Try it
According to the excerpt on the banning of Lurrus in Modern, which mechanic does the writer call "inherently overpowered"?

Excerpt to read
Timing-related griping aside, getting rid of Lurrus of the Dream-Den is no bad thing for Modern. It was the only card from my Watchlist I definitely thought would be banned this year, it was always a problem that would need to be tackled sooner or later. Which the data was cleanly backing up. However, it does beg the classic question of "What now?" Lurrus has been a defining card for long enough that the format had twisted around it and decks from before are barely recognizable. Except for Burn. While it's still quite early, the answer is quite surprising.

On the Banning

To reiterate, I approve of banning Lurrus. That Cat wore out its welcome a long time ago. To be fair, Lurrus' textbox isn't inherently too powerful. A 3/2 for three with lifelink that gets back a cheap nonland permanent once per turn isn't so impressive. I don't think Lurrus would have seen much Standard play, let alone Modern, if not for the companion mechanic.

Companion is an inherently overpowered mechanic. There's never been another mechanic that required functional errata to make acceptable power-wise. I wish that Wizards had been willing to ban the mechanic rather than cards, as all the companions would be fine-to-unplayable maindeck, but I guess they're worried about opening that can of worms. Removing individual text lines from cards via bans has some very troubling implications. Do we really want Wizards to remove text from printed cards? Alchemy is controversial enough as is.

Source material
Ta5B2P (space group Fmmm, No. 69), Sn_Ta center (4-fold site), 1 of 20 replaced; PBEsol; substitutional energy: 4.01 eV
Zr3N4 (space group R-3m); PBEsol; volume per atom: 12.0 Å³/atom; vs experiment: Zr3N4 (I-43d): volume = 10.94 Å³/atom (diffraction)
LaNiGeN (space group P4/nmm); HSE06; near-Fermi-level density of states (DOS, window half-width ≈ 0.2 eV): 0.367 states/eV per atom
K2P3 (space group Fddd, No. 70), neutral V_K center (8-fold site), 40-atom simulation cell, P-rich chemical potentials; PET-OMat-S (machine-learned potential); defect formation energy: 0.02 eV
SrScSn, (100) surface slab, with a thickness of about 7 Å, orientation given in the ordered crystal's own axes; r2SCAN; near-Fermi-level density of states (DOS, window half-width ≈ 0.2 eV): 1.440 states/eV per atom
CrCo3, (0001) surface slab, thickness t ≈ 8 Å; LDA (remark: doubtful); WF: 5.44 eV
(11-20) Cd5SSe3Te surface (space group R3m, No. 160), 8.6 Å thick film; r²SCAN+SOC (remark: doubtful: it includes the strain energy of another functional's geometry); specific surface energy: 0.31 J/m^2
(110) RuPtZnAl surface (space group F-43m, No. 216), 17.0 Å thick film; HSE06; WF: 4.82 eV
Cs2K2TeSe (space group Imma, No. 74); PBEsol; K0: 15 GPa
(100) MgCd4Se5 surface (space group I-4, No. 82), 9.6 Å thick film; r²SCAN+D3(BJ); CBM depth below vacuum: 4.58 eV
NiP2 (space group Pnnm, No. 58); LDA; near-Fermi-level density of states (DOS, window half-width ≈ 0.4 eV): 0.272 states/eV per atom
WCr2, (10-10) surface slab, ~8 Å thick, outermost Cr replaced by V; HISS; near-Fermi-level density of states (DOS, window half-width ≈ 0.2 eV): 0.591 states/eV per atom
Ga3Al3N5As (space group P3m1, No. 156); PBEsol; near-Fermi-level density of states (DOS, window half-width ≈ 0.4 eV): 0.150 states/eV per atom
stannite-type Cu2ZnSnS4, Mn_Cu center, 25% Mn doping; r2SCAN; lattice constant a: 5.488 Å; unit-cell edge length c: 10.97 Å; mean dopant–neighbour distance over the 4 closest atoms: 2.396 Å; relative change in volume per atom: 4.232 %
TaMoSi, (010) surface slab, ~12 Å thick ({100} of the parent tetragonal lattice), outermost Ta replaced by V; PBEsol+DMFT; maximum PM-phase persistent d-shell moment: 0.997 Bohr magnetons; max. instantaneous d moment: 2.129 Bohr magnetons; effective mass enhancement: 1.369
(10-10) Hf2Mn3Ga surface (space group P6_3/mmc, No. 194), 4.2 Å thick film; r2SCAN; WF: 4.27 eV
MgIn2GeO6 (space group R3, No. 146), neutral V_Mg center, 40-atom supercell; r2SCAN; total magnetic moment per cell: 2 Bohr magnetons; largest local magnetic moment (spin contribution): 0.335 Bohr magnetons
MgHgZn6S4Se4 (space group Fmm2, No. 42); PET-OMat-S (machine-learned potential); heat of formation: -0.74 eV atom⁻¹
(110) LuPb2 surface (space group I4/mmm, No. 139), 10.9 Å thick film; r2SCAN; specific surface energy: 0.65 J/m^2
(100) InAu2Sb surface (space group Pmmn, No. 59), 8.8 Å thick film; r²SCAN+rVV10; WF: 4.53 eV
(010) MgHg2Te3 surface (space group Cc, No. 9), 20.6 Å thick film; PBEsol+D3(BJ); CBM depth below vacuum: 4.28 eV
CaZnAs (space group C2/m, No. 12); HSE06; calculated Eg^dir: 1.220 eV; directionally averaged hole effective mass (harmonic mean): 0.585 m_0
Mn2IrSi (space group F-43m); r2SCAN (remark: doubtful); lowest zone-centre optic mode frequency (negative when imaginary): 153.2 cm⁻¹
NbSeI3 (space group C2/c, No. 15), P_Se center, 1 of 8 replaced; r²SCAN+D3(BJ); lattice constant a: 7.197 Å; cell parameter along the b axis: 13.97 Å; unit-cell edge length c: 13.75 Å; mean dopant–neighbour distance over the 3 closest atoms: 2.407 Å; relative change in volume per atom: 0.315 %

Answer area
Companion